At least for the sake of Java-2-D tool or so.

java.lang.String class has a) methods b) String owns buffer - it controls
buffer.

In D is possible:
int[char[]] map;
char[] s = "something";
map[s] = 1;
s[0] = '?'; // I have no idea what result will be. sure not good.

And you can bump into such problem quite easily in D. I personally
did many times. And too hard to find source sometimes.

In Java such collision is not possible in principle: String is final and 
immutable.
Java strings more (I would say - too) greedy but more robust. In D I tried 
to create
something like String but declarations like str = new String("real string");
or with structs str = String("mmmm");
are just boring and aestheticlly disastrous.

For Java guys such D strings will be just a source of permanent errors.

To prevent collisions Mango library (nice one!)
uses two versions of classes e.g. Dictionary/MutableDictionary -
a bit overkill, imho, but works.

Ideally in D it should be possible to reproduce
at least std::string. (I am yet silent about copy-on-write version)
I tried four times - did not find yet reliable
solution. I am pretty sure - it is impossible to implement the same 
abstarction in D and with the same
overhead.
struct was good candiadate for such wrapper but no copying ctor. class needs 
allocation.
Only dup so far. But solution with dup is even worse than in Java. See:

class Url
{
  char[] _hostname;
  ...
  char[] hostname() { return _hostname.dup; } // Doh!
}

if( url.hostname == "terrainformatica.com" )
// 32 bytes less in memory, just to compare it!
 ....



Ideal from many points of view would be a solution with const

class Url {
 char[] _hostname;

 const char[] hostname() { return _hostname; } // Yep! this exactly what we 
need.

}

I think that it would be just enough to be able to declare as const 
variables of simple
types - array and pointers.

Generally speaking const does not imply better assembler code.
But const helps to build optimal and fast systems where GC spends
1% of time and not 20%.

Andrew.
May 31, 2005
Re: Java String vs wchar[] Was: Re: inner classes
On Mon, 30 May 2005 22:50:29 -0700, Andrew Fedoniouk wrote:


[snip]

> In D is possible:
> int[char[]] map;
> char[] s = "something";
> map[s] = 1;
> s[0] = '?'; // I have no idea what result will be. sure not good.
> 
> And you can bump into such problem quite easily in D. I personally
> did many times. And too hard to find source sometimes.

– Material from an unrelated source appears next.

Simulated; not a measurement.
{"formula": "Cd4TeSe2S", "space_group": "I-42m", "property": "point defect", "of": {"defect": "Te vacancy"}, "method": {"name": "HSE06 supercell at one k-point, with the atoms held where r²SCAN+rVV10 left them after a search in PBEsol, and corrected for its size", "program": "VASP 6.6.1, with our DFT code for the band gap and the permittivities, and pydefect 0.10.1 for the correction", "known_error": "Seven anion vacancies' levels were 0.5 eV from measured ones on average."}, "notes": ["Charges from +2 to 0 were calculated, in a supercell of 48 atoms whose images lie 11.5 Å apart. There, at one mean-value k-point, away from Γ, VASP relaxed seven defect structures with PBEsol, and then, with r²SCAN+rVV10, the best at each charge that the defect held. A relaxation stops, often at its first step in the second functional, once it is predicted to gain under 4 meV more in the first or 8 meV in the second, and that gain is counted. One that runs out of steps may have up to 50 meV left. The size correction (after Kumagai and Oba) uses a static permittivity of 10.0.", "The remaining notes are on the crystal's structure and ground state.", "Without spin–orbit coupling, a narrow gap in r²SCAN+rVV10 of a compound of Sb, Te, Hg or Tl can be too wide as well as too narrow.", "With spin–orbit coupling a gap in r²SCAN+rVV10 is usually too narrow, so it needn't be nearer the real one than the gap without."], "caution": "Some of these results are doubtful; see the notes after them.", "structure": {"cell": {"a": 6.148, "c": 12.239}, "sites": [["Cd", "8i", 0.2318, 0.2318, 0.6266], ["Te", "2a", 0, 0, 0], ["Se", "4d", 0, 0.5, 0.25], ["S", "2b", 0, 0, 0.5]], "relaxed_in": "r²SCAN+rVV10", "starting_structure": "a calculated one from the Alexandria database"}, "values": {"host_band_gap_eV": 1.56, "stable_charges": [2, 0], "further_charges_may_be_stable": true, "transition_levels": [{"charges": "+2/0", "above_valence_band_eV": 1.23, "below_conduction_band_eV": 0.32}]}, "ground_state": {"method": "r²SCAN+rVV10", "program": "our DFT code", "energy_above_hull_meV_per_atom": 11, "magnetic_order": "none"}, "notes_on_the_results": {"notes": ["VASP then ran HSE06 on two of the defect's structures and on the perfect cell, with the atoms held. Those are the states that were stable in r²SCAN or might become so, and the hybrid hasn't tested any other charge. The valence-band top is the perfect cell's highest level, moved by r²SCAN's step from its k-point to the true top, and the gap of 1.6 eV is HSE06's by our DFT code. These values leave out spin–orbit coupling, which narrows the ground state's gap by 0.12 eV.", "As the Fermi level rises through the gap, the defect's charge goes from +2 to 0. (+2/0) lies 1.23 eV above the valence-band top and 0.32 eV below the conduction-band bottom. It takes more than one electron at once (negative U), and there the charge +1 lies 0.26 eV higher by a hydrogen-like estimate. No negative state was found to be stable in the gap.", "Counting from the valence-band top, the study from r²SCAN+rVV10's energies, in the same gap, has (+2/0) at 0.99 eV.", "At a charge of +2, its 4 nearest Cd (at first 2.80 Å away) move about 0.5 Å outwards. At a charge of 0, its 4 nearest Cd (at first 2.80 Å away) move by up to 0.3 Å outwards and 0.8 Å inwards.", "No run was made at a negative charge, since the search stops where PBEsol shows no level of the defect's own for more electrons, so such a state isn't ruled out."]}, "run_times": {"this_property": ["Our DFT code, r²SCAN single point, 2 runs (8 atoms): 5 s (36 k-points) and 15 s (200 k-points) on 4 vCPUs (AMD EPYC).", "Our DFT code, r²SCAN single point with band energies, 2 runs (8 atoms, 36 k-points): 4 s (bands at 3 k-points) and 19 s (bands at 49 k-points) on 4 vCPUs.", "Our DFT code, HSE06 single point (8 atoms, 75 k-points): 49 s on 16 vCPUs (AMD EPYC).", "Our DFT code, r²SCAN single point with band energies (8 atoms, 75 k-points, bands at 4 k-points): 10 s on 4 vCPUs (AMD EPYC).", "Our DFT code, r²SCAN DFPT Γ-point phonons, permittivity and Born charges with their ground state (8 atoms, 5×5×5 k-mesh, 7×7×7 k-mesh for the density and further k-points of its own for the field's response): 66 s on 16 vCPUs (AMD EPYC).", "pydefect, finite-size charge corrections, 6 runs: 2 to 3 s each on 4 vCPUs (AMD EPYC), summing to 14 s.", "Its runs, timed or not, include those on the perfect crystal, and the semilocal search for the defect's structures."]}}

I'm sure you already know this, but for the benefit of others, you can
avoid this trap by coding ...

int[char[]] map;
char[] s = "something";
map[s.dup] = 1; // NB: .dup call.
s[0] = '?'; // Does not mess up the index to map.

-- 
Derek
Melbourne, Australia
31/05/2005 4:05:26 PM
May 31, 2005
Re: Java String vs wchar[] Was: Re: inner classes
"Derek Parnell" <derek@psych.ward> wrote in message 
news:1p5feg14mh412.1x6qgemuugouf$.dlg@40tude.net...
> On Mon, 30 May 2005 22:50:29 -0700, Andrew Fedoniouk wrote:
>
>
> [snip]
>
>> In D is possible:
>> int[char[]] map;
>> char[] s = "something";
>> map[s] = 1;
>> s[0] = '?'; // I have no idea what result will be. sure not good.
>>
>> And you can bump into such problem quite easily in D. I personally
>> did many times. And too hard to find source sometimes.
>
> I'm sure you already know this, but for the benefit of others, you can
> avoid this trap by coding ...
>
> int[char[]] map;
> char[] s = "something";
> map[s.dup] = 1; // NB: .dup call.
> s[0] = '?'; // Does not mess up the index to map.

Thanks, Derek.
But shall I put you recomendation into comments for each function returning 
string?
Don't store, don't modify, etc?
If you put my string into your map always do its dup, etc.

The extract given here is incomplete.